EXERCISE -> Return each line of the material below exactly. Begin at the first and end on the line with "Rb₂NiTe₂ [#71], under".

STORED DATA ->
Calculated properties

Ta₅N₆ [#193] | PBE | lattice parameter a 5.218 Å | c 10.45 Å | D_calc 13.33 g/cm^3 | mean nearest-neighbour (NN) spacing 2.155 Å | shortest Ta–X distance (X in the first shell) 2.142 Å | longest Ta bond length in the first coordination shell 2.206 Å; vs expt.: a = 5.16, c = 10.27 Å (hexagonal, X-ray and neutron diffraction)
Rb₂NiTe₂ [#71], under +4.5% shear between [100] and [010] | LDA | E(ε) − E(0) 3.981 meV/atom | tangential stress 0.897 GPa
YAl2N3 [Cmc21], -1% uniaxial strain along [010] | PBEsol | average volume per atom 12.3 Å^3/atom
ordered Al₀.₂₅Ga₀.₇₅N [#215] | WC | harmonic mean of the directional hole effective masses 0.455 mₑ
MgSnS₂, freestanding sheet, +4% uniaxial strain along the shortest lattice vector, other dimensions fixed | GLLB-SC | harmonic mean of the directional hole effective masses 1.423 mₑ
Ga₃SbS₄ [#139], (001) plane strained biaxially by -4.5% | r²SCAN | lattice parameter a 5.185 Å | c 11.15 Å | D_calc 5.085 g/cm^3 | mean nearest-neighbour (NN) spacing 2.578 Å | shortest S–X distance (X in the first shell) 2.547 Å | longest S bond length in the first coordination shell 3.030 Å
NbWS3Se [P3m1], -1% uniaxial strain along [11-20] | GFN1-xTB (tight binding) | N(E) within ~0.2 eV of EF 0.763 states/eV per atom | E(ε) − E(0) 0.724 meV/atom | uniaxial stress (+ tensile, − compressive) -1.476 GPa
1T-NbTe₂ [#164] | optB88-vdW | minimum optical phonon frequency ω_min at the Γ point (imaginary modes negative) 102.6 cm-1
hcp Al, hexagonal close-packed starting structure | EAM (force field) | c44 24.95 GPa | ΔE relative to P63/mmc 6.08 meV/atom | νH 0.330 | polycrystalline longitudinal elastic wave velocity vl 6.831 km/s | transverse acoustic velocity vT in polycrystalline form 3.440 km/s | Debye temperature from elastic constants 448.6 K; vs expt.: Al (Fm-3m): Poisson's ratio 0.35 (refined aluminium), longitudinal speed of sound 6.36 km/s (298 K), Debye temperature 420 K (approximate value); Al (phase not stated): transverse speed of sound 3.13 km/s (isotropic average)
FeGa₂P₃O₁₂ [#5] | r²SCAN | maximum local spin moment 4.120 μ_B
SiGeN₂O [#4], (100) plane strained biaxially by +2% | PBE | calculated bandgap 3.53 eV
ordered Mg₀.₇₅Cd₀.₂₅O [#221], (001) plane strained biaxially by -1% | PBEsol | static dielectric constant κ 18.0
PbAl₂TiO₆ [#121] | SevenNet-l3i5 (machine-learned potential) | formation energy -2.36 eV per atom
ordered TaAs₀.₅P₀.₅ [#44], +1% biaxial (001) strain at constant perpendicular cell length | PBE | N(E) within ~0.2 eV of EF 0.145 states/eV per atom | E(ε) − E(0) 4.746 meV/atom | mean in-plane stress σ∥ (positive = tensile) 4.530 GPa
MnRuCo₂Pt₂Ni₂ [#123] | PBE | lattice parameter a 3.780 Å | c 14.42 Å | D_calc 12.60 g/cm^3 | mean nearest-neighbour (NN) spacing 2.543 Å | shortest Ru–X distance (X in the first shell) 2.458 Å | longest Ru bond length in the first coordination shell 2.765 Å
SnHfNb₂S₈ [#156] | PBE+D3(BJ) | N(E) within ~0.4 eV of EF 0.331 states/eV per atom
NbCu [#166] | PBE | average volume per atom 15.5 Å^3/atom
L12 Pd3Fe [Pm-3m] | PBEsol | magnetic moment per atom 1.08 μB per atom; vs expt.: saturation moment per atom 1.1 μB (magnetic induction)
Al₃NPAs [#44] | PBEsol | minimum optical phonon frequency ω_min at the Γ point (imaginary modes negative) 95.87 cm-1
HfPtS₂Te₂, freestanding sheet, +2% in-plane uniaxial strain perpendicular to the shortest lattice vector | optB86b-vdW (remark: doubtful) | E_vac − EF 4.64 eV
WSi₃O₈ [#5], +2% uniaxial strain parallel to [001] | PBEsol | lattice parameter a 7.888 Å | unit cell dimension b 6.207 Å | c 8.143 Å | D_calc 3.300 g/cm^3 | mean nearest-neighbour (NN) spacing 1.645 Å | shortest W–X distance (X in the first shell) 1.870 Å
SiO₂ [#1] | non-SCC DFTB (tight binding) | average volume per atom 16.2 Å^3/atom; vs expt.: volume 14.74 Å³/atom (diffraction)
HfMoSe₄ [#164], (0001) plane strained biaxially by +1.5% | PBE+D3(BJ) | N(E) within ~0.4 eV of EF 0.186 states/eV per atom | E(ε) − E(0) 5.334 meV/atom | mean in-plane stress σ∥ (positive = tensile) 2.670 GPa
ZnSnP2 [Fdd2], I-4 order | LDA | lattice parameter a 7.891 Å | unit cell dimension b 7.892 Å | c 11.19 Å | D_calc 4.688 g/cm^3 | mean nearest-neighbour (NN) spacing 2.380 Å; vs expt.: ZnSnP2 (chalcopyrite, I-42d): density 4.527 g/cm³ (X-ray)
Hf2SnSiO8 [I-4m2], +3% biaxial strain in the (001) plane | LDA | lattice parameter a 6.830 Å | c 6.210 Å | D_calc 7.242 g/cm^3 | mean nearest-neighbour (NN) spacing 1.842 Å | shortest Hf–X distance (X in the first shell) 2.091 Å | longest Hf bond length in the first coordination shell 2.234 Å
NbAlN2 [P-3m1], +2.4% biaxial strain in the (0001) plane | MACE-MPA-0 (machine-learned potential) | minimum optical phonon frequency ω_min at the Γ point (imaginary modes negative) 134.6 cm-1
NaLiNb₂O₆ [#146], at p = 6 GPa | PBE | harmonic mean of the directional hole effective masses 2.474 mₑ
VRuNiSi [I-4m2], at 16 GPa | rev-vdW-DF2 | magnetic moment per atom 0.29 μB per atom
V₂AlO₄ [#141], (001) plane strained biaxially by -1.5% | PBE | maximum local spin moment 1.616 μ_B | E(ε) − E(0) 5.128 meV/atom | mean in-plane stress σ∥ (positive = tensile) -5.510 GPa
elpasolite Cs₂LiYCl₆ | WC | electron band mass 1.20 mₑ
RbLaNiO3 [Imm2], at 2 GPa | PBEsol | average volume per atom 14.4 Å^3/atom
VO₂(R) | PET-OMat-S (machine-learned potential) (remark: doubtful: it relaxed to a cell whose proportions differ from the given one's by over 8%) | minimum optical phonon frequency ω_min at the Γ point (imaginary modes negative) 174.9 cm-1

THE ANSWER ->
Calculated properties

Ta₅N₆ [#193] | PBE | lattice parameter a 5.218 Å | c 10.45 Å | D_calc 13.33 g/cm^3 | mean nearest-neighbour (NN) spacing 2.155 Å | shortest Ta–X distance (X in the first shell) 2.142 Å | longest Ta bond length in the first coordination shell 2.206 Å; vs expt.: a = 5.16, c = 10.27 Å (hexagonal, X-ray and neutron diffraction)
Rb₂NiTe₂ [#71], under +4.5% shear between [100] and [010] | LDA | E(ε) − E(0) 3.981 meV/atom | tangential stress 0.897 GPa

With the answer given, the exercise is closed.